I have spent my life in business. It is something I love and in general respect. I bemoan the way Wall Street and the financial industry have twisted and perverted many aspects of business. I am grieved by the way those in charge of policing the excesses of capitalism (the SEC, the Federal Reserve, Congress, bank regulators, indeed the entire Executive Branch) have allowed themselves to be co-opted and fall under the siren song of the “self-correcting, all-knowing free market” illusion.
That said, business still has a noble purpose. While the primary mission of business is to make money, properly directed and channeled, business makes money by creating value and being rewarded for it. One creates value by providing a good or a service that people want, that motivates them to freely and voluntarily part with their money so to possess or experience whatever it is that your business provides.

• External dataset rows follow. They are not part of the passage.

Relaxed structures: amorphous Nd0.8Sc0.2O1.5 on GaN

The learned potential PET-MAD made the insulator by melting and quenching. DFT then relaxed each cell, the stacks only partly.

A cell of the glass alone (32 Nd, 60 O and 8 Sc atoms), relaxed in r2SCAN:
100
Lattice="12.2121 0.3397 -0.0442 0.3397 11.8759 0.0815 -0.0442 0.0815 11.2528" pbc="T T T"
O 8.342 1.334 0.03
O 11.593 1.397 -0.023
O 8.008 9.73 0.103
O 10.825 9.887 0.248
Sc 9.04 5.604 0.299
Sc 7.144 7.985 0.25
O 10.959 4.895 0.373
O 4.532 4.648 0.619
Nd 6.864 11.807 0.604
O 0.865 6.568 0.887
O 4.617 11.087 0.912
Nd 10.419 12.142 1.241
Nd 0.171 2.752 1.464
O 3.011 8.344 1.49
O 2.567 2.614 1.558
Nd 7.77 2.922 1.72
O 7.784 5.177 1.77
O 9.672 6.971 1.789
O 5.755 1.719 2.019
O 10.055 2.467 2.076
Sc 11.585 6.28 2.08
Nd 9.516 9.201 2.098
O 6.854 8.173 2.23
Nd 4.844 9.363 2.478
Nd 2.987 0.59 2.731
Nd 4.424 3.845 2.717
O 8.329 11.456 2.774
O 11.979 4.633 3.139
O 11.022 10.815 3.094
O 0.761 1.509 3.405
Nd 1.926 7.742 3.397
O 11.845 7.751 3.444
O 2.192 10.418 3.51
Nd 7.854 6.482 3.628
O 2.847 5.462 3.78
O 6.019 5.101 3.992
O 4.917 11.093 4.049
O 7.684 2.614 4.075
Nd 6.355 0.665 4.222
O 3.655 2.172 4.253
Nd 10.113 3.238 4.269
O 3.994 8.313 4.293
O 9.218 8.833 4.45
Sc 9.589 11.128 4.522
Nd 1.604 3.442 4.656
Nd 0.521 11.479 4.651
O 10.05 1.056 4.975
Nd 4.592 6.365 5.232
O 8.852 5.002 5.259
Nd 11.306 8.424 5.573
Nd 3.504 10.136 5.697
O 11.753 3.601 5.829
O 6.765 7.384 5.841
O 7.907 10.954 5.756
Nd 6.647 3.719 5.852
O 1.475 8.565 5.854
O 1.984 0.137 5.952
O 11.044 10.592 5.995
O 4.396 4.274 6.155
Sc 8.061 8.854 6.187
O 5.994 1.503 6.494
O 2.081 3.135 7.014
Nd 3.654 1.463 7.109
O 9.635 7.832 7.136
Nd 10.027 0.719 7.256
Nd 9.22 5.577 7.407
O 3.975 6.743 7.505
Sc 0.205 3.438 7.647
O 1.039 5.482 7.632
O 4.598 10.896 7.689
Sc 3.27 4.692 7.752
O 7.055 5.044 7.875
Nd 1.796 7.617 7.947
Nd 6.945 11.417 7.93
O 8.674 2.478 8.075
O 7.305 9.101 8.079
O 11.688 1.856 8.337
Nd 6.145 7.16 8.352
O 9.24 11.17 8.628
O 4.511 3.392 8.722
O 10.859 4.703 8.685
O 2.751 1.106 9.343
Nd 6.753 2.926 9.264
O 12.027 8.181 9.368
Nd 9.627 9.146 9.485
O 5.866 0.727 9.7
Sc 0.786 0.997 9.815
O 2.591 5.35 9.767
O 2.688 8.579 9.795
Nd 10.109 2.932 10.001
Nd 3.743 10.781 9.974
Nd 0.251 5.524 10.057
O 8.376 7.122 10.219
O 0.85 3.125 10.284
O 5.461 7.855 10.497
O 1.538 11.027 10.512
Nd 3.184 3.195 10.62
O 8.208 4.063 10.654
Nd 0.806 8.992 11.22
Nd 3.577 6.773 11.252

A cell of the glass alone (32 Nd, 60 O and 8 Sc atoms), relaxed in r2SCAN:
100
Lattice="11.9648 -0.4904 -0.1667 -0.4904 12.1336 -0.1517 -0.1667 -0.1517 11.1024" pbc="T T T"
O 2.454 1.364 0.202
O 11.73 4.248 0.374
O 10.287 9.916 0.401
O 10.682 0.634 0.477
Nd 6.112 11.245 0.575
O 1.139 7.888 0.854
O 5.594 1.203 1.025
Sc 7.776 6.007 0.98
Nd 4.589 5.323 1.128
O 4.247 9.454 1.164
Nd 10.07 2.655 1.337
Sc 2.194 9.536 1.447
Sc 3.831 2.283 1.451
Nd 10.905 7.995 1.504
O 1.104 11.094 1.533
O 2.181 3.53 1.812
O 8.159 4.144 1.763
O 6.252 7.029 2.106
Nd 1.213 5.686 2.22
Nd 9.659 11.268 2.255
O 8.965 6.994 2.383
O 7.481 10.111 2.374
O 8.655 1.223 2.719
O 4.828 3.646 2.719
O 3.415 6.376 2.775
O 11.602 6.393 3.054
Sc 7.585 8.107 3.247
O 11.07 3.322 3.271
Nd 4.333 8.341 3.334
O 11.046 9.403 3.333
Nd 6.844 2.663 3.438
O 2.167 9.239 3.414
O 11.816 0.381 3.454
Nd 9.667 5.229 3.8
Nd 1.189 2.688 3.875
Nd 0.843 11.282 4.19
O 1.737 4.897 4.489
O 6.212 8.996 4.507
Nd 6.756 11.236 4.502
O 5.908 0.894 4.562
O 8.945 11.518 4.604
Nd 3.997 5.079 4.765
Nd 10.067 1.637 4.908
O 8.499 3.412 4.85
Nd 0.475 8.039 4.999
O 8.202 6.975 5.058
O 2.529 1.217 5.158
O 4.306 7.246 5.445
O 10.946 5.704 5.64
O 5.654 3.631 5.677
O 0.127 2.788 6.045
Nd 4.526 1.67 6.227
O 10.823 8.38 6.172
O 2.018 9.816 6.295
O -0.273 11.532 6.279
Nd 9.503 10.259 6.416
Sc 9.535 6.824 6.632
Nd 6.422 8.065 6.602
Nd 0.728 4.956 6.684
O 7.129 10.617 6.761
Nd 7.72 3.402 7.034
O 3.096 5.274 6.997
O 9.138 1.574 7.115
O 1.259 7.276 7.122
Sc 3.305 7.349 7.173
Nd 1.097 1.224 7.444
O 4.91 -0.066 7.647
O 8.483 8.295 7.555
O 8.873 5.209 7.731
O 4.837 9.316 7.701
Sc 3.181 10.438 7.795
Nd 0.29 9.65 7.946
O 2.992 2.444 8.215
O 4.954 6.775 8.341
Sc 6.047 11.019 8.419
O 5.978 2.789 8.573
O 10.243 10.625 8.67
Nd 4.384 4.518 8.798
O 1.624 11.558 8.751
O 0.278 4.952 8.959
O 2.554 8.682 8.989
O 11.084 7.455 9.12
Nd 9.638 0.81 9.235
O 0.02 1.771 9.424
Nd 3.941 0.88 9.731
Nd 10.093 4.965 9.655
Nd 1.181 6.958 9.734
Nd 9.014 8.74 9.739
O 6.748 9.537 9.945
O 4.409 10.863 9.861
O 7.374 0.263 9.954
Nd 4.694 8.46 9.978
O 8.992 2.91 10.145
Nd 1.321 3.374 10.523
O 2.866 5.487 10.503
Nd 6.726 2.659 10.72
O 6.24 5.054 10.784
Nd -0.107 11.93 10.801
O 4.199 3.108 10.906
O 9.02 6.641 10.877

A cell of the glass alone (32 Nd, 60 O and 8 Sc atoms), relaxed in r2SCAN:
100
Lattice="11.6329 0.2392 -0.0088 0.2392 11.3851 -0.035 -0.0088 -0.035 12.2593" pbc="T T T"
Nd 7.595 10.172 0.314
Nd 9.592 7.253 0.513
O 8.31 0.844 0.648
O 2.277 5.209 0.707
Nd 6.203 6.522 0.681
O 5.245 10.758 0.997
O 2.805 1.528 1.051
Nd 8.952 3.507 1.205
O 3.556 8.215 1.171
O 5.161 4.136 1.33
O 10.903 5.067 1.268
O 0.427 10.073 1.34
Nd 2.676 10.515 1.552
Nd 0.932 2.812 1.704
O 8.07 5.578 1.696
O 7.558 8.341 1.709
Nd 5.281 1.655 1.845
O 10.507 2.306 2.589
O 7.325 2.731 2.57
O 10.267 7.52 2.66
Nd 3.278 6.733 2.948
O 5.749 6.66 2.948
Nd 8.647 0.802 3.149
Sc 11.35 5.91 3.183
Nd 5.868 9.362 3.181
O 6.333 0.187 3.376
Nd 11.54 9.367 3.434
O 0.928 4.057 3.627
Nd 8.165 6.909 3.608
O 9.306 10.028 3.594
Nd 6.048 4.294 3.729
O 1.972 10.221 3.699
O 4.649 2.447 3.876
O 1.168 6.927 3.967
O 4.12 8.42 4.316
O 9.855 5.316 4.448
Nd 10.795 3.035 4.844
O 4.107 5.45 4.834
O 7.053 8.488 4.957
Sc 5.592 1.133 5.13
Sc 2.943 9.785 5.344
O 9.717 0.986 5.357
O 7.121 2.752 5.502
Nd 2.108 4.609 5.542
O 4.37 11.147 5.517
O 7.048 5.619 5.593
O 11.242 9.53 5.815
Nd 8.857 9.791 5.837
O 1.05 2.498 5.982
Nd 5.242 7.187 5.983
O 7.334 11.512 6.14
Sc 8.386 1.701 6.684
O 0.183 5.386 6.663
Nd 9.199 5.636 6.775
O 2.924 8.187 6.859
O 9.814 3.323 7.033
O 1.972 10.667 6.952
Nd 2.779 1.326 7.084
O 4.983 1.877 7.074
Nd 0.44 7.655 7.062
Nd 6.15 3.842 7.316
O 9.629 7.838 7.425
O 2.613 3.752 7.673
Nd 11.519 11.333 7.879
O 4.757 5.651 8.011
O 9.135 10.89 8.081
Nd 0.254 3.584 8.172
O 6.565 8.806 8.246
Nd 6.236 11.41 8.158
Sc 2.783 9.43 8.449
O 7.424 2.063 8.506
O 7.527 5.36 8.47
O 1.033 1.465 8.716
O 0.786 9.125 8.932
O 3.982 11.13 8.977
Sc 3.411 4.668 9.213
Nd 8.633 8.988 9.214
O 10.429 5.136 9.493
Nd 5.899 6.99 9.559
O 3.802 8.273 9.816
O 1.809 5.55 9.851
Sc 8.582 4.84 10.044
O 10.705 0.311 10.192
O 7.019 10.988 10.384
Nd 8.606 1.158 10.457
O 3.545 3.049 10.511
Nd 2.013 1.291 10.78
Nd 4.746 10.053 11.004
O 4.505 5.712 11.137
O 7.978 6.347 11.15
O 8.657 3.288 11.225
Nd 0.22 4.963 11.373
O 6.187 8.387 11.441
O 9.379 9.184 11.443
Nd 11.66 9.913 11.385
O 2.377 10.349 11.441
Nd 2.592 7.237 11.511
O 0.565 2.734 11.711
O 0.198 7.294 11.819
Sc 3.781 4.15 12.212

A cell of the glass alone (32 Nd, 60 O and 8 Sc atoms), relaxed in r2SCAN:
100
Lattice="10.6776 -0.3438 -0.466 -0.3438 12.0426 -0.2679 -0.466 -0.2679 12.3155" pbc="T T T"
Nd 6.3 5.965 -0.137
Nd 0.596 9.547 0.146
O 9.004 9.997 0.127
O 6.082 3.558 0.214
O 4.81 11.081 0.323
O 7.262 0.728 0.372
O 4.04 5.659 0.528
O 8.172 7.19 0.521
Nd 9.671 0.241 0.595
Nd 3.233 0.407 0.865
Nd 4.607 8.93 1.078
Nd 9.607 4.984 1.21
O 3.354 2.742 1.258
O 2.321 8.159 1.279
O 10.078 2.566 1.657
O 1.26 5.252 1.682
O 1.195 0.545 1.938
Sc 6.421 -0.214 2.049
Nd 8.613 8.719 2.197
Nd 5.732 2.805 2.306
O 5.65 7.254 2.398
O 6.566 10.032 2.386
O 0.204 9.88 2.58
O 4.671 0.715 2.715
O 7.899 3.878 2.697
Nd 3.396 5.926 2.7
Nd 1.62 2.975 2.765
O 9.393 6.52 2.908
O 9.436 0.028 2.963
O 3.671 9.992 3.039
Sc 8.878 2.158 3.299
Sc 1.901 9.04 3.414
O 7.13 1.178 3.528
O 5.082 4.507 3.591
Sc 0.324 11.811 3.575
Nd 7.201 5.851 3.702
O 3.193 7.588 4.313
O 2.176 4.69 4.446
Nd 5.382 8.746 4.354
O 1.883 1.374 4.528
O 7.746 8.846 4.645
O 1.712 10.618 4.726
Nd 7.767 11.359 4.711
Nd 3.9 -0.145 4.754
O 9.689 2.526 5.081
Nd 0.157 6.096 5.069
O 0.72 8.283 5.112
O 5.489 10.937 5.204
O 5.926 6.561 5.442
O 8.703 5.647 5.494
O -0.528 11.741 5.591
Nd 4.37 4.75 5.772
Sc 0.223 9.937 6.172
Nd 2.744 7.906 6.536
Nd 0.89 1.774 6.608
Nd 7.567 7.631 6.806
Nd 8.688 3.881 6.888
O 4.885 8.65 6.946
O 9.462 9.059 7.04
O 6.184 3.836 7.07
O 7.877 -0.219 7.211
O 1.077 6.423 7.225
O 3.809 0.081 7.438
O 3.27 3.221 7.385
Nd 5.502 10.73 7.58
O 4.032 6.077 7.684
O 1.528 9.525 7.722
Nd 5.143 1.881 7.95
O 0.224 3.523 8.001
O 8.895 6.1 8.146
Nd 2.115 4.898 8.562
Nd 8.872 10.907 8.551
O 0.577 0.619 8.785
O 7.038 9.281 8.772
Sc 5.445 4.928 8.86
Nd 0.016 7.921 8.98
O 8.607 3.359 9.239
Nd 2.102 11.308 9.165
Nd 4.274 7.868 9.497
O 6.231 0.472 9.6
O 4.154 10.225 9.605
O 5.412 3.143 9.764
O 6.712 6.153 9.835
O 9.695 9.145 9.926
Nd -0.117 2.487 10.026
Sc 8.605 5.272 9.993
O 2.074 7.326 9.953
O 4.058 5.335 10.221
O 9.183 0.677 10.687
O 1.446 4.009 10.72
O 10.037 6.49 10.831
Nd 7.652 8.323 10.837
O 3.652 0.82 11.019
Nd 7.187 2.226 10.999
Sc 5.269 -0.428 11.114
O 1.437 10.702 11.401
Nd 3.622 3.244 11.452
O 5.304 7.989 11.484
O 7.95 4.349 11.663
Nd 1.569 6.045 11.93

A cell of the glass alone (32 Nd, 60 O and 8 Sc atoms), relaxed in r2SCAN:
100
Lattice="11.9689 -0.112 -0.1626 -0.112 11.5236 0.0708 -0.1626 0.0708 12.0931" pbc="T T T"
O 6.276 4.473 0.094
Nd -0.074 11.169 0.178
O 7.697 10.112 0.434
O 10.967 9.124 0.519
O 4.391 7.288 0.597
O 3.927 1.542 0.696
Nd 2.719 5.742 0.715
O 0.667 6.583 0.744
O 7.411 1.507 0.773
O 9.008 6.412 1.249
Nd 6.636 6.369 1.442
Nd 9.471 2.344 1.486
Nd 5.559 2.906 1.596
O 2.224 9.65 1.563
O 11.155 3.99 1.755
O 3.41 4.067 2.035
O 0.636 0.888 2.073
Nd 3.135 0.092 2.218
Sc 3.867 8.404 2.152
Nd 0.495 8.269 2.291
Nd 7.036 11.213 2.35
Nd 1.162 3.176 2.617
O 4.857 10.164 2.75
O 2.615 7.049 2.922
O 6.292 4.589 3.068
Nd 9.796 5.604 3.284
O 5.369 7.432 3.261
O 9.274 0.405 3.376
O 6.23 1.628 3.384
O 11.599 6.862 3.776
Nd 11.525 0.275 3.982
O 9.023 3.501 3.966
Nd 4.181 5.26 4.021
O 2.643 0.727 4.341
O 2.051 4.352 4.346
O 8.587 7.246 4.334
Sc 7.052 3.276 4.514
Sc 5.655 9.013 4.52
O 0.056 9.767 4.5
O 0.163 2.517 4.575
O 6.834 10.606 4.647
Sc 8.484 0.199 5.312
O 4.616 3.06 5.331
Nd 5.229 0.66 5.436
Nd 1.083 6.019 5.506
Nd 10.389 8.21 5.559
O 4.124 9.614 5.609
Sc 7.542 6.529 5.85
Nd 2.331 2.609 5.923
Nd 10.622 3.332 5.921
O 10.624 5.711 5.891
Nd 1.959 10.411 5.914
O 7.269 1.8 5.982
O 6.971 4.645 6
O 6.129 7.877 6.142
O 3.609 5.669 6.271
O 9.093 10.061 6.349
O 9.807 1.222 6.468
O 1.677 8.048 6.515
O 0.541 0.404 6.847
O 3.513 0.56 6.983
O 0.73 4.184 7.025
Nd 4.001 7.712 7.125
O 8.613 7.288 7.272
Nd 5.191 4.083 7.451
O 6.179 11.215 7.591
Sc 8.145 2.259 7.832
O 11.25 8.304 7.884
Nd 7.296 9.185 7.921
O 9.559 3.709 8.109
Nd 10.373 11.025 8.086
O 3.185 3.067 8.264
Nd 10.274 6.041 8.292
O 2.357 10.028 8.341
Sc 1.227 8.44 8.433
Sc 4.405 10.871 8.464
Nd 1.855 0.844 8.787
O 5.695 5.87 8.812
O 5.101 8.928 8.878
O 6.686 3.012 9.004
O 2.478 7.048 9.042
O 9.171 1.143 9.128
Nd 1.767 4.742 9.113
O 8.621 9.918 9.707
O -0.053 0.156 9.947
O 3.938 0.523 9.853
O 11.637 4.844 9.907
Nd 10.798 2.577 10.046
O 9.243 6.468 10.278
O 1.442 2.62 10.388
Nd 7.388 4.934 10.351
Nd 4.671 7.15 10.371
Nd 3.783 2.63 10.732
O 3.362 4.99 10.825
Nd 7.962 0.348 10.947
O 6.763 7.165 11.333
O 9.297 3.603 11.471
Nd 8.731 8.466 11.558
O 10.032 0.952 11.939
Nd 10.602 5.53 11.935

A cell of the glass alone (32 Nd, 60 O and 8 Sc atoms), relaxed in r2SCAN:
100
Lattice="12.1152 -0.0777 0.0388 -0.0777 11.7355 -0.3932 0.0388 -0.3932 11.3155" pbc="T T T"
Sc 8.329 9.661 -0.08
Nd 2.76 7.666 -0.027
O 4.564 5.873 0.169
Nd 9.911 6.927 0.475
O 0.034 10.701 0.471
O 10.443 3.104 0.574
O 7.32 7.983 0.619
Nd 10.86 0.855 1.028
Nd 0.469 4.065 1.008
Nd 6.77 5.748 1.024
O 6.972 10.788 1.032
Nd 2.212 11.1 1.035
Nd 6.749 1.477 1.065
O 4.007 9.408 1.098
O 2.825 3.724 1.342
O 4.557 0.692 1.512
O 9.542 9.516 1.528
O 1.594 6.205 1.551
O 1.161 1.49 2.026
O 8.826 1.369 2.138
O 6.778 3.545 2.137
O 11.199 7.66 2.276
Nd 6.022 8.946 2.329
Sc 11.411 9.751 2.286
O 8.846 5.934 2.369
Nd 3.665 5.563 2.478
Nd 9.27 3.669 2.626
O 1.372 9.307 2.585
Nd 3.26 2.058 2.875
O 5.637 6.74 2.972
Sc 0.843 7.331 3.001
Nd 8.676 11.094 3.1
O 10.969 -0.003 3.179
O 11.507 3.814 3.291
O 3.108 11.522 3.895
O 4.072 3.941 3.973
Nd 9.462 7.612 3.994
O 7.661 9.095 3.993
Sc 2.895 9.512 4.024
O 2.767 7.198 4.077
Nd 0.082 1.716 4.177
O 10.555 9.612 4.255
Nd 6.225 3.129 4.396
O 4.864 9.349 4.47
O 7.328 0.907 4.664
O 12.064 6.844 4.797
O 2.132 2.299 4.958
O 8.434 3.855 4.997
Nd 5.266 7.205 5.292
Nd 5.567 11.452 5.44
O 5.867 4.931 5.738
O 1.94 9.326 5.709
Nd 11.178 4.853 5.768
O 10.936 2.516 5.901
Sc 1.673 7.116 5.922
O 4.888 1.894 6.022
O 0.538 0.36 6.098
Sc 2.556 0.618 6.124
O 9.299 6.435 6.179
Nd 11.805 9.881 6.175
Nd 3.332 3.809 6.315
Nd 8.797 1.951 6.409
Sc 7.682 5.131 6.531
O 1.31 5.194 6.551
O 3.599 7.083 6.914
O 3.663 11.28 7.184
O 6.692 6.91 7.302
O 7.152 0.385 7.413
O 0.53 7.99 7.47
O 9.947 9.814 7.63
O 2.417 2.005 7.656
O 7.857 3.556 7.772
Nd 0.058 2.035 7.864
Nd 8.621 8.026 8.048
O 11.156 4.23 8.079
Nd 2.586 9.286 8.122
O 0.832 11.025 8.299
O 4.623 4.044 8.393
O 9.997 1.464 8.46
Nd 5.897 2.117 8.456
Nd 4.883 6.298 8.701
Nd 0.491 6.028 8.877
Nd 8.594 -0.237 9.116
Sc 2.622 0.647 9.308
O 7.277 9.552 9.428
O 2.564 5.638 9.575
O 4.198 8.286 9.604
Nd 11.581 9.54 9.679
Nd 9.682 3.534 9.796
O 4.312 1.534 9.965
O 9.778 7.96 9.977
O 1.121 8.084 10.095
O 2.926 10.741 10.132
O 7.375 1.453 10.236
O 1.309 2.263 10.153
Nd 3.313 3.575 10.38
Nd 5.123 10.12 10.615
O 9.708 10.824 10.552
O 8.371 5.062 10.726
O 11.471 5.091 10.834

In the process of creating value and harvesting profit, business creates jobs and prosperity. Business needs a prosperous society, otherwise there is no one to buy their goods and services. In the long run, there is no way that business as a whole can exist and thrive unless society as a whole thrives. We are all one.
In the words of John Mackey, the founder of Whole Foods, the noble purpose of business is to “produce goods and services that make people’s lives better… provide jobs…. provide capital through profits that spurs improvements in the world… we take our citizenship very seriously at Whole Foods.” (The Wall Street Journal, “The Conscience of a Capitalist,” October 3, 2009)
The more that businesses embrace such Main Street values, the more that business and law schools teach and practice such ethics, the more we as a country expect and demand community-oriented corporate citizens (and eschew those whose main commitment is a marketing campaign!), then the healthier and stronger we will be as individuals and as a nation.